PDE $u_xy + 2u_x = 2x(1+2y)$ with BD $: u(0,y)=0, u(x,0)=x\exp(-x^2)$

Question

Find a solution of the boundary value problem
PDE: $u_xy + 2u_x = 2x(1+2y)$
BD $: u(0,y)=0, u(x,0)=x\exp(-x^2)$

Answer 1

I am suspecting the equation is actually $$u_{xy} + 2 u_{x} = 2 x(1+2y)$$ If that's the case, then this is an exercise in calculus. First rewrite $$u_{xy} + 2 u_{x} = \frac{\partial}{\partial x}\big(u_y + 2 u\big)= 2 x(1+2y)$$ Set $w(x,y) = u_y(x, y) + 2\, u(x,y)$. Then the equation becomes $$w_x = 2x (1+2y).$$ Integrated once with respect to $x$ you get $$w(x,y) = x^2(1+2y) + f(y)$$ for some smooth function $f(y)$. Since $u(0,y) = 0$, its first derivative with respect to $y$ can be calculated and is $u_y(0,y) = 0$ and thus $$w(0, y) = u_y(0,y) + u(0,y) = 0.$$ Consequently $$w(0,y) = f(y) \equiv 0$$ and therefore $$u_y(x,y) + 2\, u(x,y) = w(x,y) = x^2(1+2y)$$ so we end up with the differential equation (linear and ordinary) $$u_y + 2\,u = x^2(1+2y)$$ To solve it, multiply both sides with $e^{2y}$ $$e^{2y} \, u_y + 2 \, e^{2y}\,u = x^2(1+2y)e^{2y}$$ which by the product rule is the same as $$\frac{\partial}{\partial y}\big(e^{2y} \, u\big) = x^2(1+2y)e^{2y}$$ Integrate both sides $$e^{2y} \, u(x, y) = g(x) + x^2 \, \int \, (1+2y) e^{2y} \, dy$$ $$u(x, y) = g(x) \, e^{-2y} + x^2 \,e^{-2y} \, \left(\int \, (1+2y) e^{2y} \, dy\right)$$ where $g(x)$ is an arbitrary smooth function.

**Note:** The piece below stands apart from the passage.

At the ML-r²SCAN level, an amorphous SiO2/HfO2 gate stack with 10.9×10¹⁴ cations/cm² in its 50% Mo–50% Zr oxide dipole layer (remark: a learned potential made the glass; this method failed a lab check; the HfO2 is largely crystalline) shows a threshold-voltage change (ΔV_TH) of -0.177 V.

Perform the integration and get $$u(x, y) = g(x) \, e^{-2y} + x^2 \,e^{-2y} \, e^{2y} \, y = g(x) \, e^{2y} + x^2 y $$ Finally use the second boundary condition to determine $$u(x,0) = g(x) = x e^{-x^2}$$ The solution is $$u(x,y) = x e^{-x^2 - 2y} + x^2 y$$